In the context of this conference on the State of Raw Milk, a Slow Cheese Award will be given to the protagonists in the world of cheese for their passion, dedication and commitment in the search for quality, consistent with Slow Food’s principles of good, clean and fair.
2. To Raise Animals, or to Live With Them?
If the animals are happy, we are happy. Stress is a major concern that affects dairy cows, but it also causes a decrease in the quality and quantity of milk, therefore resulting in low-quality cheese.
When it comes to milk production, we often picture cows grazing on wide-open green grass, and tend to ignore the dark side of the intensive dairy livestock industry. In fact, dairy livestock suffer greatly from mastitis, heat stress and lack of space.
But there are alternatives: producers who work in balance with local animal breeds (even though they are low-yielding), and still produce high quality cheese – such as Slow Food Presidium dairy breeds.
If animal welfare issues concern you, this conference will be a great occasion to learn about the influences of breeding conditions on the quality of cheese.
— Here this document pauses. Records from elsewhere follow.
DFT results

formula, symmetry, case, theory, remark, ε_⊥ (normal to the (110) plane) [%]
MgCu6Zn, No. 123, -1.6% biaxial strain in the (110) plane, r²SCAN, -, 1.270
rutile titanium(IV) oxide, -, -1.2% biaxial strain in the (110) plane, GGA-PBE, -, 0.428
Ba2ZrTiO6, P4/mmm, +1.5% biaxial strain in the (110) plane, GGA-PBE, -, -0.898
BaSr2Nb3O9, No. 123, +1.6% biaxial strain in the (110) plane, r²SCAN, -, -1.315
WMoO6, No. 103, -1% biaxial strain in the (110) plane, GGA-PBEsol, -, -0.439
MoGeSi, I4mm, +1.2% biaxial strain in the (110) plane, GGA-PBEsol, -, -0.425
TaVTe8, P422, +1.2% biaxial strain in the (110) plane, GGA-PBE, -, -0.522
Sr3ZrHf2O9, No. 123, -0.75% biaxial strain in the (110) plane, r²SCAN, -, 0.527
KInTe2, I4/mcm, +1.5% biaxial strain in the (110) plane, GGA-PBE, -, -0.805
Pb2ZrTiO6 (lead zirconate titanate 50/50), No. 99, +1.2% biaxial strain in the (110) plane, GGA-PBEsol, -, -0.844
Y2ScInN4, No. 139, -2% biaxial strain in the (110) plane, GGA-PBE, -, 1.165
TaNbC2, No. 123, +2% biaxial strain in the (110) plane, GGA-PBEsol, -, -0.751
Ruddlesden-Popper distrontium stannate, No. 139, -1.6% biaxial strain in the (110) plane, r²SCAN, -, 1.282
BaMnPAs, No. 139, +1.6% biaxial strain in the (110) plane, GGA-PBEsol, -, -0.760
Na2MnCoAs2, P-4m2, -1.6% biaxial strain in the (110) plane, GGA-PBEsol, doubtful, 0.638
Mo5RuAl2, No. 115, -0.8% biaxial strain in the (110) plane, GGA-PBEsol, -, 0.648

When the reaction GeCl2(g) → GeCl2* (addition to dangling bonds; the Ge atom bridges the two sites) at two bonded surface atoms (bare Si and bare Si) on H/Si(110) surface, H-covered everywhere but the reaction site (surface supercell of 1.25 nm²) is calculated with r2SCAN+rVV10 (remark: not checked against measurements; one of the step's bonds has already formed), the precursor-state adsorption energy before reaction (negative = bound) is -0.99 eV.
We ran RPBE//r2SCAN+rVV10 on the reaction O-H* + SiMe3(NC4H8) → O-SiMe3* + pyrrolidine (first ligand exchange) on amorphous SiO2 with 4.1 OH/nm² (surface supercell of 1.45 nm²) (remark: not checked against measurements; one patch of a glass that a learned potential made) and found that its precursor-state adsorption energy before reaction (negative = bound) is -0.14 eV, its overall reaction energy, from separated reactants to separated products is -0.58 eV, its reaction energy from separated reactants to adsorbed products, before desorption is -0.80 eV and its desorption energy of the gaseous product is 0.22 eV.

Computed values

Rb2NaInP2 [Ibam] / DFT-HSE06 / net moment 0.0 μB per atom
MgO4SrTi [C2/m] / DFT-r2SCAN / net moment 0.0 μB per atom
SrCaI4 [I-4m2] / r2SCAN+rVV10 / net moment 0.0 μB per atom
Mn3O6Os [R3] / r2SCAN+rVV10 / net moment 1.1 μB per atom
K2ZnPb [Cmcm] / r2SCAN+rVV10 / net moment 0.0 μB per atom
FeNaSe2 [I-42d] / r2SCAN+rVV10 / net moment 0.0 μB per atom
CsCl-type MgPd [Pm-3m] / DFT-PBE / net moment 0.0 μB per atom
CsI6Ta [C2/c] / r2SCAN+rVV10 / net moment 0.0 μB per atom
CsO3ReS [Pnma] / DFT-r2SCAN / net moment 0.0 μB per atom
CuI2O2Tl4 [Ibam] / r2SCAN+rVV10 / net moment 0.0 μB per atom
FeKO6Si2 [C2] / r2SCAN+U / net moment 0.0 μB per atom
S3Sb2 [Cm] / r2SCAN+rVV10 / net moment 0.0 μB per atom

Calculated properties

Within DFT (r2SCAN), the Al2 C2 Mn1 Mo3(11-20) surface (P3m1) (film 5.9 angstroms in thickness) is found to have a density of states within about 0.2 eV of the Fermi level of 0.584 states/eV per atom, a spin polarisation near the Fermi level of 5.45 % and a largest spin moment on one atom of 3.336 μB.
The (001) surface of CuTeSe (P213) (6.3 Å film) was studied in DFT (r2SCAN), where its work function equals 5.24 eV.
| Compound | Case | Method | Remark | Equilibrium charge state for EF = E_VBM of 4H-SiC [e] | Stable charge q for a Fermi energy at the 4H-SiC conduction-band edge [e] |
|---|---|---|---|---|---|
| a Si vacancy near the interface of SiO2 on the polar faces of 4H-SiC | 3.2 Å into the 4H-SiC from interface 1, the Si face, (0001), of 4H-SiC against SiO2, at a site bonded to 4 C | HISS | one site in one model; shallow levels aren't counted; the defect moves or rebonds away from this site | 2 | -3 |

Another one is, Good Milk Comes From Good Grass, to be held on the same day.
3. Migrant Milks
Over the past two decades, thousands of migrants have moved to central and northern Italy and gained the necessary skills to work in high-quality cheese production. As young Italians move away from agricultural labor to white-collar jobs, young migrants have been taking over the production of classic Italian cheeses. As they get better at making cheese, they also earn better incomes than many of the low-skill jobs typically associated with migrants.
Conferences regarding migrant issues are a regular at Slow Food events. At this conference we will cover the situation for migrants working in dairy across the country, starting with the dairy farms of the Po Valley in Piedmont.
4. Milk, Cheese and Health
Do we really need to drink milk every day to have strong bones? Are fatty cheese and butter bad for your health? Is it better to choose low-fat milk over whole? No, no and no.
What we think is good for our health may actually not be. Expert opinion can guide us around controversial topics and “facts” that are often treated vaguely in the media, and need clarification.
In this conference, we will examine and discredit the lies that were sold to us in the past decades by the multinational food industry, and provide a more rounded, holistic perspective.